§ **Brief**
According to the ruling on the recorded conversation between Welsh and Mrs Deed, which section of the Summary Offences Act did Mr Algie contend that the police had failed to observe?

Having regard to the recording of the relevant conversation, there is no question as to the accuracy of what was said (save for any frailties in the recording), or the context in which the conversation took place. Nor can it be suggested that the evidence is inherently unreliable on the face of it, or has been obtained at a price which is unacceptable, having regard to prevailing community standards. To paraphrase the expressions adopted by Brennan CJ in Swaffield , the investigation of crime is not a game governed by a sportsman's code of fair play. Fairness to those suspected of crime is not the giving of a sporting opportunity to escape the consequences of any legitimate and proper investigation.
A suggestion that the conversation between Welsh and the accused occurred in derogation of the accused's fundamental right to speak or remain silent and that the manner and circumstances of the questioning of the accused by Welsh was misleading and unfair simply cannot withstand serious scrutiny. The authorities to which I have referred render it abundantly clear that what occurred was not in derogation of the accused's right to speak or remain silent and it is simply not accurate to describe what occurred as a questioning of the accused by Welsh. True it is that he catalysed the relevant conversation, but the transcript renders it quite clear that he did not set out to interrogate the accused or question her in the sense implied in the ground for exclusion. There was nothing that Welsh said which could reasonably have been described as "deceptive" or "misleading" in a relevant sense, nor did he act in any manner which could properly be described as unfair.
In the course of his oral submissions, Mr Algie contended that one important factor for consideration was that the police failed to observe the mandatory provisions of s 74D of the Summary Offences Act, in that they did not record on videotape the discussions which they had with Welsh in relation to his agreement to engage Mrs Deed in conversation and record it on an audiotape. Mr Algie submitted that this led to the result that was impossible to know what instructions had been given to Welsh and what was his understanding of his role.
There are two simple ripostes to that complaint. The first is that, in considering whether it would be unfair to admit the conversation had between Welsh and Mrs Deed, the situation needs to be examined in relation to his actual conduct towards her and not any instructions that he may have been given. I have already made the point that there was nothing interrogative or otherwise unfair and the way in which Welsh conducted himself at the time.

§ **Supplied material**
Simulation summary

Compound & System & Theory & Remark & Result \\
\hline
an adatom of Sb on free-standing monolayer 1T-ZrSe2 & - & rev-vdW-DF2 & depends on the cell's size; a carrier spreads over the cell; its spin or shape changed in this method; such values missed their lab check & (0/−) charge transition level above the VBM 0.67 eV; (0/−) charge transition level below the CBM -0.21 eV; ε(0/-1) − E_vac -5.09 eV \\
Au substituting for Te in free-standing monolayer 2H-MoTe2 & - & r2SCAN+rVV10 + spin-orbit coupling & such values missed their lab check & (+/0) charge transition level above the VBM 0.17 eV; (+/0) charge transition level below the CBM 0.86 eV; ε(+1/0) − E_vac -4.77 eV; (0/−) charge transition level above the VBM 0.80 eV; (0/−) charge transition level below the CBM 0.24 eV; ε(0/-1) − E_vac -4.14 eV \\
single Pd adatom on a freestanding 1T-HfS2 monolayer & - & dielectric-dependent range-separated hybrid r2SCAN & such values missed their lab check & (+/0) charge transition level above the VBM 0.58 eV; (+/0) charge transition level below the CBM 2.48 eV; ε(+1/0) − E_vac -6.92 eV \\
c-Si & N–Sn defect pair (N_i–Sn_Si), lowest formation energy configuration for each q & HSE06 hybrid DFT & - & (+/0) charge transition level above the VBM 0.62 eV; pressure coefficient of the (+1/0) charge transition level with respect to the valence band edge -6 meV/GPa; pressure coefficient of EC − ε(+1/0) -12 meV/GPa \\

Computed values

According to PBE0-D3(BJ), gaseous BF3(OMe2) has an interatomic distance between the central boron atom and the fluorine atom of the ligand of 1.354 Å, an interatomic distance between the central boron atom and the oxygen atom of the ligand of 1.678 Å, an IAO atomic charge at the B centre of 0.93 e and a net Bader charge on the B center of 2.47 e.
According to HSE06 ΔSCF on r2SCAN geometries, the nearest metal to an H on metal at interstitial H (charge -1) in amorphous gallium-zinc oxide (1:5 Ga:Zn) (remark: not checked against measurements; a learned potential made the glass; without the cell's charged background, about 0.2 eV higher per unit of positive charge; some sites include a lasting rearrangement of the glass; most sites probably have a lower form) has a Zn 2p core-level shift (CLS) averaged over 7 Zn sites and referenced to the mean Zn binding energy in the defect-free film of 0.16 eV, a ΔEB(Zn 2p) relative to the Zn average in the defect-free film (minimum of 7 Zn sites) of -0.15 eV and a Zn 2p core-level binding energy shift relative to the Zn average in the defect-free film (maximum over 7 sites where the atom is Zn) of 0.45 eV.
At the LDA level, wurtzite Al0.75Sc0.25N with Zn on 8.33% of the cation sites and Ti on 8.33% of the cation sites (stress-free, one quasi-random Al28Sc12Ti4Zn4N48 cell) (remark: the same calculation in r2SCAN+rVV10 missed its lab check) shows an ion-clamped dielectric constant perpendicular to c of 5.76 and an ε∞,∥ of 6.20.
According to rev-vdW-DF2, the bond scission of adsorbed Mo(CH₂CHCHCH₂)₃ that gives Mo(CH₂CHCHCH₂)₂(CH₂CHCHCH)* and H* on molybdenum (110) (remark: this method missed its lab check; the barrier may be far too high, as the path may not begin at the reactant's lowest pose) has an energy barrier for the surface reaction from the adsorbed initial state of 3.82 eV and an ETS − E(gas-phase reactant) of -2.39 eV.
According to r2SCAN+rVV10, NH3 adsorbed on fluorinated wurtzite ZnO(0001), with 5.6 bridging F per nm² (coverage 0.92 per nm², intact) (remark: the slab has an unscreened polarization field; a bond of the surface opens) has a shortest bond length between an N atom of the adsorbate and an Zn atom of the surface of 2.07 Å, a shortest donor-H-to-acceptor distance in N-H···F hydrogen bonds from the adsorbate of 1.94 Å and a largest-magnitude change in N-H bond length on adsorption (signed) of 0.014 Å.
At the LDA level, Y-doped wurtzite Al₀.₈₃Sc₀.₁₇N with Y on 8.33% of cation sites (zero stress, single Al₃₆Sc₈Y₄N₄₈ SQS, monodomain state) (remark: not checked against measurements) shows a piezoelectric tensor component e33 of 2.39 C/m², a piezoelectric tensor component e31 of -0.79 C/m², a piezoelectric tensor component e15 of -0.34 C/m² and a piezoelectric modulus e31,f of a laterally clamped film of -2.14 C/m².
According to HSE06 on r2SCAN geometries, an In atom (bonded to 5 O; 2.66 Å from the defect) at an O vacancy holding one H (charge +1; as H on metal; the missing O was bonded to 1 In and 2 Ga; nearest metals Ga at 2.1 Å, Ga at 2.5 Å, In at 3.1 Å, Ga at 3.2 Å and Ga at 3.6 Å) in amorphous indium-gallium oxide (2:1 In:Ga) (remark: such values missed their lab check, which had only other elements; a learned potential made the glass) has a nuclear quadrupole interaction constant C_Q(¹¹⁵In) of 201 MHz.
At the r2SCAN+rVV10 level, a parallel bilayer of WS2 sliding from AbA BcB to AbA CaC stacking (at +4% biaxial strain, sites lettered from the bottom, anions in capitals) (remark: not checked against measurements) shows a shear domain-wall energy per unit length in the FK model of 0.892 eV/nm, a FK-model line energy of a tensile stacking boundary of 1.437 eV/nm and a tensile domain wall thickness in the FK model of 6.30 nm.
DFT results

crystal; space group; case; experiment; theory; remark; high-frequency dielectric constant ε_∞
Li₂GeO₃; Cmc2₁; -; -; r2SCANh; -; 2.78
chalcopyrite-type ZnSiP₂; -; -; electronic permittivity = 9.26 (in the basal plane, 300 K, infrared reflectivity); BLYP; -; 10.5
B1 KI; -; -; electronic permittivity = 2.69 (NaCl type); RPBE; -; 2.60
rock-salt BaO; Fm3̄m; structure relaxed with r2SCAN+rVV10; electronic permittivity = 3.8 (rock-salt); DFT (r2SCAN); -; 3.89
NaCl-type SrO; -; -; electronic permittivity = 3.46; DFT-PBE; -; 3.79
CaGa₂O₄; Pna2₁; -; -; revPBE; -; 3.49
paraelectric SbSI; -; -; SbSI (phase not stated): electronic permittivity = 10 (along c, 295 K); revPBE; it relaxed far from the starting structure; 4.41
Sr₂CuO₂Cl₂; I4/mmm; at the r2SCAN+D4 geometry; electronic permittivity = 3.8 (quoted experimental value); hybrid DFT (HSE06); on the structure from r²SCAN+D4; 3.77
cubic Na₂MoO₄; -; -; -; DFT (r2SCAN); -; 2.81
LiGdF₄; I4₁/a; structure relaxed with r2SCAN+rVV10; -; hybrid DFT (HSE06); on the structure from r²SCAN+rVV10; 2.24
cubic BaZrO3; Pm-3m; -; electronic permittivity = 4; r2SCAN0; -; 4.04
CdO; Fm3̄m; -; electronic permittivity = 5.4; r2SCANh; -; 5.30
RbTiO(AsO₄); Pna2₁; -; -; revPBE; -; 3.69
zinc-blende ZnS; F-43m; -; electronic permittivity = 5.13; RPBE; -; 5.80
ZrTe₃O₈; Ia3̄; structure relaxed with r2SCAN+rVV10; -; DFT (r2SCAN); -; 4.51
rock-salt RbF; -; -; electronic permittivity = 1.9 (NaCl type, infrared reflectivity oscillator fit); r2SCAN+D3; -; 2.05
baghdadite (Ca₃ZrSi₂O₉); -; -; -; hybrid DFT (HSE06); -; 2.98
thenardite (Na2SO4); Fddd; on the r2SCAN structure; -; r2SCAN with independent particles and G0W0's gap; -; 2.14
BiSbTeSe₂; R3m; -; BiSbTeSe2 (alloy, R-3m): electronic permittivity = 35 (in the basal plane, infrared reflectance and interference fringes); revPBE; it relaxed far from the starting structure; 13.0
orthorhombic SnSe; Pnma; -; electronic permittivity = 18 (single crystal, along b, 295 K, far-infrared reflectance); revPBE+D3; -; 24.8
alpha-LiIO₃; -; -; electronic permittivity = 3.61 (in the basal plane, measured optical dielectric tensor); r2SCAN0; -; 3.13
dysprosium gallium garnet (Dy₃Ga₅O₁₂); -; at the r2SCAN+D4 geometry; -; DFT (r2SCAN); -; 3.85
cubic ScF₃; -; -; -; PBE0; -; 2.01
CdCl2-type NiI₂; R3̄m; -; -; DFT-PBE; -; 7.78
BaEu₂ZnO₅; Pnma; -; -; hybrid DFT (HSE06); -; 4.19
cristobalite-type BPO₄; I4̄; -; electronic permittivity = 2.7 (tetragonal I-4, single crystal, in the basal plane, 300 K, FTIR reflectivity); PBE0; -; 2.45
CaMgSi₂O₆ diopside; -; -; -; revPBE+D3; -; 3.01
ZnO; -; -; electronic permittivity = 3.7 (wurtzite, 298 K); RPBE; -; 5.13
Bi₄O₃(BO₃)₂; P2₁/c; -; -; revPBE; -; 5.18
GaAs; -; -; electronic permittivity = 10.89 (cubic); hybrid DFT (HSE06); -; 10.9
cubic SrCl₂; -; -; electronic permittivity = 2.86 (single crystal, 300 K, from classical oscillator fit to measured reflectivity, far-infrared reflectivity); r2SCANh; -; 2.70
PrAlO₃; R3̄c; -; -; r2SCAN+D3; -; 4.30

§ **Answer to this task**
Section 74D.